Sept. 13 (Bloomberg) -- The FBI may shut down offices around the country for as many as 10 days spread over the next fiscal year to manage the effects of federal spending cuts, according to two officials briefed on the matter.

The decision, which is not final, comes as the Federal Bureau of Investigation welcomes its new director, James B. Comey, and after months of back and forth among senior officials over how to handle the automatic cuts, known as sequestration.

“I was surprised to learn about the impact that sequestration is having on the FBI,” Comey said yesterday at a press conference in Richmond.

The FBI is planning as Congress continues to fight over how to fund the government in the next fiscal year, which begins Oct. 1. With the deadline approaching, lawmakers have not yet voted on the annual legislation that authorizes federal spending.

Comey, in Richmond, said he didn’t think the general public grasped what harm the cuts would have on law enforcement and he would continue making the case for more funds in the weeks ahead.

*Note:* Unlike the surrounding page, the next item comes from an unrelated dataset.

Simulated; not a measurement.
{"material": "amorphous SiO₂/largely crystalline HfO₂ with an oxide layer of 50% Gd and 50% Tm", "family": "dipole layers between amorphous silica and largely crystalline hafnia", "design": {"dopant": "Tm", "codopant": "Gd", "share": 50}, "added_cations_1e14_per_cm2": {"Gd": 3.63, "Tm": 3.63}, "method": "Learned potentials made this structure. NEP89 quenched the two films, and PET-MAD relaxed them, and then, with every mass set to 25 u, melted the middle of the stack at 5000 K, held it at 3200 K for 4.5 ps, cooled it to 1400 K in 9 ps and then to 100 K, and relaxed it. r²SCAN in VASP at 420 eV (PAW, Γ point, dipole correction) then relaxed it for up to 12 steps, towards 0.12 eV/Å. Atoms tagged 0 stayed where the potentials put them, and those tagged 2 moved as one body. A threshold shift is the vacuum step of a blank, which is the same stack with a layer of HfO₂, less this stack's. The learned potential is poor for open 4f shells, so it melted Y in place of Gd, and only the DFT relaxation tells the two apart. There Gd is trivalent, with its 4f electrons held in the core, so their levels are left out of the gap. The learned potential is poor for open 4f shells, so it melted Lu in place of Tm, and only the DFT relaxation tells the two apart. There Tm is trivalent, with its 4f electrons held in the core, so their levels are left out of the gap. Our DFT code has no PAW file of Eu, Gd or Yb with 4f in the core, so VASP calculated these cells. The undoped ones are our DFT code's.", "check_against_measurements": "This method missed its check: for six elements, differences between mean shifts were 0.32 V off, where 0.25 was allowed and predicting no change gives 0.44. That supports a large change's direction, and not its size. The other quantities are unchecked. Measured with Gd alone, in other stacks: about −0.35 V from a cap of unknown dose, though +0.11 V without the gate's silicon overlayer (Caraveo-Frescas et al., Applied Physics Letters, 2012). No measured shift was compared for Tm.", "limits": "There is no silicon channel, gate metal or fixed charge, and the layer was put at the interface by hand. The potentials have no explicit long-range electrostatics. PET-MAD's energies favour large dipoles more than r²SCAN's do, so it probably exaggerates differences between layers. The slab's free faces can set its gap. The melt's height is fixed by an assumed volume for each oxide, which the added thickness mostly repeats.", "note": "This is one small glass. Its step scatters from glass to glass by 0.6 to 1.2 V, depending on the layer, so only the mean of many is a prediction. A state's shares are of its weight inside VASP's PAW spheres, and another division would give other shares.", "caution": "Some of these results are doubtful; see the notes after them.", "zero_of_the_shifts": "The blank only adds HfO₂ to HfO₂, which should shift nothing, yet its vacuum step lies 0.26 ± 0.05 V from that of the stack with no layer, for an unknown cause. So the zero of these shifts is unsure by about that much, and those from the blank were mostly more negative than the measured ones.", "threshold_shift_of_all_cells_V": {"mean": -0.281, "standard_error": 0.082, "cells": 128, "mean_from_the_stack_with_no_layer": -0.016}, "r2SCAN": {"vacuum_step_hafnia_less_silica_eV": -0.327, "slab_gap_eV": 3.912, "highest_filled_state_shares": {"Si": 0.0, "O": 0.94, "Hf": 0.06, "Gd": 0.0, "Tm": 0.0}, "lowest_empty_state_shares": {"Si": 0.03, "O": 0.21, "Hf": 0.28, "Gd": 0.43, "Tm": 0.05}, "threshold_shift_V": -1.065, "largest_force_left_eV_per_angstrom": 0.092, "dopants": {"Gd": {"effective_coordination_number": 5.09, "oxygen_bond_angstrom": 2.29, "share_of_its_oxygens_on_Si": 0.45, "share_of_its_oxygens_on_Hf": 0.65}, "Tm": {"effective_coordination_number": 5.36, "oxygen_bond_angstrom": 2.215, "share_of_its_oxygens_on_Si": 0.21, "share_of_its_oxygens_on_Hf": 0.79}}, "Si_O_Si_bridges": 43, "oxygens_on_one_Si": 10, "O_O_bonds": 0}, "structure_from_the_learned_potentials": {"cell_angstrom": [10.5, 10.5, 29.0], "elements": "Si O O O O O O O O O Si Si O Si O O O O O Si O O Si Si Si O O Si O O O O O Si Si Si Si O O O Si O Si O O Si O Si O O O O O O O Si Si O O Si O Si Si O O Si O O O O O Si Hf Hf O Hf Hf O O O Hf O Hf O O O O O O O O O O O Hf Hf O O O O O O O O O O O Hf O O O Hf O Hf Hf O Hf O O Hf O Hf Hf O O Hf O O Hf O O Hf Hf O Hf O O O Hf O Hf O O Hf Gd Tm Tm O Gd O O Gd O Gd O O O O O O Tm O Tm O", "tags": "01001000000011111010000110011010001111010101011010101011001001100001111011121212221222222221112211222112122112121211121212221112211121211112122111111111111111111111", "positions_angstrom": [[1.001, 0.464, 6.298], [0.687, 9.136, 10.063], [0.733, 9.462, 5.671], [10.414, 1.648, 5.957], [2.818, 7.637, 10.462], [9.079, 9.995, 8.635], [3.467, 5.588, 7.51], [7.79, 6.24, 5.31], [2.524, 7.428, 5.685], [0.857, 7.606, 7.623], [3.625, 1.691, 6.762], [9.263, 5.832, 5.893], [4.396, 1.027, 13.291], [3.836, 8.765, 11.005], [3.01, 9.806, 11.882], [6.918, 4.308, 12.195], [7.315, 6.724, 11.797], [1.061, 4.887, 7.86], [8.125, 1.053, 12.429], [0.24, 6.236, 8.253], [2.949, 3.075, 7.248], [9.174, 3.035, 7.99], [0.988, 7.881, 6.021], [7.888, 5.21, 11.299], [2.718, 3.418, 11.185], [4.939, 6.402, 5.362], [7.831, 2.153, 5.932], [9.14, 1.737, 11.352], [0.396, 6.536, 9.835], [4.55, 7.909, 7.442], [5.005, 1.63, 10.369], [6.599, 3.22, 7.99], [0.977, 0.293, 7.904], [2.572, 4.368, 8.123], [3.927, 4.278, 13.683], [0.055, 10.357, 9.222], [0.066, 4.324, 12.402], [7.392, 9.022, 10.503], [10.41, 6.859, 5.3], [5.136, 8.196, 11.906], [3.802, 6.824, 6.477], [7.999, 2.407, 10.308], [9.294, 2.764, 6.366], [7.839, 4.847, 9.711], [5.089, 1.95, 6.094], [6.423, 7.822, 10.977], [2.905, 3.897, 9.653], [7.906, 3.385, 8.967], [1.537, 4.398, 11.722], [3.947, 0.714, 7.995], [1.109, 8.03, 15.559], [9.305, 6.053, 7.517], [10.205, 0.979, 10.382], [6.349, 5.993, 7.472], [4.065, 3.718, 12.107], [2.879, 0.722, 12.646], [7.565, 9.588, 8.966], [6.233, 4.165, 5.535], [0.293, 4.897, 13.902], [6.339, 5.727, 5.865], [6.504, 0.295, 8.74], [4.967, 0.507, 9.23], [1.175, 7.708, 10.706], [2.498, 0.951, 5.85], [7.126, 8.416, 7.947], [6.422, 2.822, 6.403], [9.533, 4.225, 5.64], [9.428, 5.25, 11.733], [5.764, 7.031, 9.74], [2.404, 1.871, 11.572], [4.557, 9.538, 9.799], [5.906, 7.376, 8.177], [10.3, 1.121, 17.606], [8.676, 4.127, 19.382], [8.32, 0.864, 17.454], [8.621, 7.179, 23.271], [4.106, 7.662, 16.518], [1.617, 8.434, 21.687], [2.752, 7.897, 18.065], [1.62, 0.459, 21.881], [3.37, 9.846, 22.17], [5.12, 8.434, 21.689], [4.957, 0.007, 15.063], [10.373, 6.03, 23.694], [3.37, 3.223, 23.642], [8.62, 5.707, 21.885], [10.37, 8.469, 23.643], [5.118, 3.183, 21.685], [6.866, 3.222, 23.641], [6.869, 8.472, 23.646], [3.371, 0.783, 23.695], [5.524, 1.268, 18.925], [0.229, 7.434, 18.853], [8.043, 8.571, 17.759], [3.37, 4.594, 22.17], [10.37, 9.844, 22.173], [6.595, 9.622, 14.515], [5.155, 9.553, 17.189], [10.371, 3.221, 23.64], [6.869, 0.782, 23.7], [1.62, 3.184, 21.685], [7.21, 9.563, 19.964], [10.445, 4.779, 20.107], [3.371, 6.032, 23.698], [8.287, 6.203, 19.13], [8.619, 8.434, 21.689], [5.122, 0.458, 21.881], [6.661, 3.404, 15.991], [2.855, 6.182, 16.017], [5.119, 5.708, 21.882], [5.093, 3.671, 17.395], [6.87, 9.845, 22.175], [1.367, 10.262, 17.839], [1.622, 7.179, 23.269], [4.998, 3.215, 19.392], [6.751, 4.064, 19.96], [1.602, 9.996, 15.543], [8.619, 0.458, 21.886], [3.42, 4.361, 20.056], [5.121, 1.93, 23.269], [2.88, 2.294, 18.649], [8.62, 1.93, 23.27], [5.119, 7.18, 23.271], [6.868, 6.033, 23.695], [0.61, 2.539, 16.455], [6.83, 10.293, 18.199], [8.135, 4.004, 17.433], [10.371, 0.782, 23.696], [1.621, 1.931, 23.268], [2.742, 3.632, 14.491], [10.244, 9.675, 20.005], [1.543, 8.87, 19.526], [6.868, 4.595, 22.17], [6.147, 1.45, 15.777], [10.371, 4.595, 22.17], [5.829, 6.848, 16.018], [7.646, 5.16, 15.152], [3.905, 5.9, 13.538], [8.804, 8.139, 19.591], [1.623, 5.709, 21.878], [1.545, 3.607, 19.549], [3.366, 8.473, 23.64], [8.619, 3.184, 21.686], [1.199, 6.583, 17.251], [6.187, 6.086, 13.907], [1.779, 6.624, 14.01], [3.636, 0.356, 18.268], [3.205, 9.843, 20.041], [8.244, 0.53, 14.796], [10.223, 2.514, 19.064], [5.393, 3.935, 14.357], [7.889, 6.476, 16.972], [8.296, 2.643, 14.994], [6.063, 2.266, 12.063], [3.196, 0.877, 16.158], [9.977, 5.994, 16.476], [0.986, 7.494, 12.278], [10.012, 2.81, 12.216], [3.577, 8.901, 15.066], [10.202, 0.078, 15.703], [2.756, 3.13, 16.538], [1.66, 4.679, 17.841], [9.749, 4.05, 15.605], [1.802, 0.425, 13.795]]}, "structure_after_r2SCAN": {"cell_angstrom": [10.5, 10.5, 29.0], "elements": "Si O O O O O O O O O Si Si O Si O O O O O Si O O Si Si Si O O Si O O O O O Si Si Si Si O O O Si O Si O O Si O Si O O O O O O O Si Si O O Si O Si Si O O Si O O O O O Si Hf Hf O Hf Hf O O O Hf O Hf O O O O O O O O O O O Hf Hf O O O O O O O O O O O Hf O O O Hf O Hf Hf O Hf O O Hf O Hf Hf O O Hf O O Hf O O Hf Hf O Hf O O O Hf O Hf O O Hf Gd Tm Tm O Gd O O Gd O Gd O O O O O O Tm O Tm O", "tags": "01001000000011111010000110011010001111010101011010101011001001100001111011121212221222222221112211222112122112121211121212221112211121211112122111111111111111111111", "positions_angstrom": [[1.001, 0.464, 6.298], [0.699, 9.155, 10.03], [0.733, 9.462, 5.671], [10.414, 1.648, 5.957], [2.782, 7.64, 10.508], [9.079, 9.995, 8.635], [3.467, 5.588, 7.51], [7.79, 6.24, 5.31], [2.524, 7.428, 5.685], [0.857, 7.606, 7.623], [3.625, 1.691, 6.762], [9.263, 5.832, 5.893], [4.194, 1.139, 13.31], [3.803, 8.777, 11.03], [2.988, 9.825, 11.902], [6.773, 4.34, 12.122], [7.293, 6.742, 11.772], [1.061, 4.887, 7.86], [8.057, 1.016, 12.386], [0.24, 6.236, 8.253], [2.949, 3.075, 7.248], [9.174, 3.035, 7.99], [0.988, 7.881, 6.021], [7.798, 5.21, 11.265], [2.614, 3.417, 11.143], [4.939, 6.402, 5.362], [7.831, 2.153, 5.932], [9.092, 1.713, 11.349], [0.37, 6.55, 9.828], [4.55, 7.909, 7.442], [4.977, 1.627, 10.376], [6.599, 3.22, 7.99], [0.977, 0.293, 7.904], [2.572, 4.368, 8.123], [3.728, 4.342, 13.592], [0.048, 10.374, 9.219], [-0.036, 4.3, 12.379], [7.38, 9.03, 10.498], [10.41, 6.859, 5.3], [5.113, 8.181, 11.914], [3.802, 6.824, 6.477], [7.999, 2.421, 10.296], [9.294, 2.764, 6.366], [7.789, 4.86, 9.669], [5.089, 1.95, 6.094], [6.404, 7.838, 10.966], [2.875, 3.913, 9.638], [7.906, 3.385, 8.967], [1.41, 4.378, 11.657], [3.947, 0.714, 7.995], [0.9, 8.196, 15.489], [9.305, 6.053, 7.517], [10.182, 0.984, 10.378], [6.349, 5.993, 7.472], [3.94, 3.736, 12.058], [2.736, 0.761, 12.606], [7.565, 9.588, 8.966], [6.233, 4.165, 5.535], [0.129, 4.928, 13.86], [6.339, 5.727, 5.865], [6.504, 0.295, 8.74], [4.962, 0.504, 9.241], [1.131, 7.73, 10.696], [2.498, 0.951, 5.85], [7.126, 8.416, 7.947], [6.422, 2.822, 6.403], [9.533, 4.225, 5.64], [9.342, 5.201, 11.666], [5.741, 7.04, 9.736], [2.308, 1.858, 11.461], [4.543, 9.535, 9.82], [5.906, 7.376, 8.177], [10.074, 1.288, 17.59], [8.365, 4.406, 19.27], [8.119, 1.109, 17.352], [8.302, 7.511, 23.08], [3.847, 7.826, 16.502], [1.298, 8.766, 21.496], [2.464, 8.038, 18.019], [1.302, 0.791, 21.691], [3.051, 10.178, 21.98], [4.801, 8.766, 21.498], [4.737, 0.148, 15.087], [10.054, 6.362, 23.504], [3.051, 3.555, 23.451], [8.301, 6.039, 21.694], [10.051, 8.801, 23.453], [4.8, 3.515, 21.495], [6.547, 3.554, 23.45], [6.55, 8.804, 23.456], [3.052, 1.115, 23.504], [5.272, 1.594, 18.802], [-0.104, 7.719, 18.67], [7.74, 8.877, 17.606], [3.051, 4.926, 21.98], [10.051, 10.176, 21.982], [6.352, 9.798, 14.435], [4.88, 9.75, 17.139], [10.052, 3.553, 23.449], [6.55, 1.114, 23.509], [1.302, 3.516, 21.495], [6.909, 9.884, 19.801], [10.143, 5.071, 19.928], [3.052, 6.364, 23.507], [7.998, 6.489, 18.982], [8.3, 8.766, 21.498], [4.803, 0.79, 21.69], [6.386, 3.549, 15.939], [2.626, 6.344, 15.962], [4.8, 6.04, 21.691], [4.786, 3.916, 17.253], [6.551, 10.177, 21.984], [1.186, 10.47, 17.736], [1.303, 7.511, 23.078], [4.687, 3.524, 19.261], [6.425, 4.415, 19.789], [1.392, 10.168, 15.479], [8.3, 0.79, 21.695], [3.101, 4.684, 19.875], [4.802, 2.262, 23.078], [2.597, 2.567, 18.551], [8.301, 2.262, 23.08], [4.801, 7.512, 23.08], [6.55, 6.365, 23.504], [0.327, 2.688, 16.381], [6.551, 10.621, 18.049], [7.858, 4.179, 17.334], [10.052, 1.114, 23.505], [1.302, 2.263, 23.078], [2.514, 3.718, 14.367], [9.951, 9.982, 19.788], [1.259, 9.096, 19.374], [6.55, 4.927, 21.98], [5.917, 1.557, 15.889], [10.052, 4.927, 21.979], [5.547, 7.064, 15.889], [7.363, 5.296, 15.076], [3.659, 5.962, 13.427], [8.493, 8.451, 19.421], [1.304, 6.041, 21.688], [1.229, 3.877, 19.405], [3.047, 8.805, 23.45], [8.3, 3.516, 21.496], [0.898, 6.806, 17.144], [5.922, 6.253, 13.801], [1.568, 6.68, 13.991], [3.39, 0.631, 18.182], [2.889, 10.1, 19.899], [8.066, 0.645, 14.776], [9.963, 2.755, 18.966], [5.176, 4.03, 14.294], [7.63, 6.741, 16.822], [7.961, 2.797, 14.836], [5.99, 2.27, 12.128], [2.951, 1.075, 16.052], [9.724, 6.19, 16.282], [0.839, 7.558, 12.248], [9.932, 2.775, 12.256], [3.355, 9.063, 15.057], [10.012, 0.209, 15.702], [2.459, 3.361, 16.438], [1.314, 4.891, 17.674], [9.44, 4.187, 15.534], [1.577, 0.486, 13.678]]}, "notes_on_the_results": {"known_limit": "Where our DFT code holds a lanthanide's 4f shell in the core, it uses pslibrary's PAW files with an added f projector. That projector was set by agreement with VASP, so a repeat in VASP isn't wholly independent. "}, "run_times": ["melt and quench of 2 cells with the learned potential PET-MAD, 64 runs (164 atoms): 3,252 to 5,712 s each on 4 vCPUs (AMD EPYC, Intel Xeon).", "r²SCAN relaxation in VASP, 128 runs (164 atoms): 1,380 to 11,804 s each on 16 vCPUs (AMD EPYC, Intel Xeon).", "HSE06 single point in VASP, 4 runs (164 atoms): 1,364 to 2,276 s each on 16 vCPUs (AMD EPYC)."]}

The FBI was forced to impose a hiring freeze and has also cut back spending on travel, information technology and lower-priority investigations in an effort to avoid furloughs in the current fiscal year.

Little Movement

With the new year approaching and little movement to restore the funding scheduled to be cut, even those efforts will fall short. The result will be the 10 days of closures of offices around the country and FBI headquarters in the next fiscal year, the officials said, asking for anonymity to discuss internal deliberations.

The FBI plan was first reported by the New York Times.

“Not only am I having to lose 3,000 positions, but there’s a very real prospect, unless something is done, that I’m going to have to send home, for two weeks without pay, the good men and women who work in this building behind me,” Comey said as he stood in front of the FBI’s Richmond office.

Comey, deputy attorney general under former President George W. Bush, was sworn into office on Sept. 4. His predecessor, Robert Mueller, warned that budget cuts would be among the most difficult issues Comey would face.

“The budget, making hard choices, I think that’s going to be the biggest hurdle he faces at this juncture,” Mueller told a group of reporters during and August interview before his departure.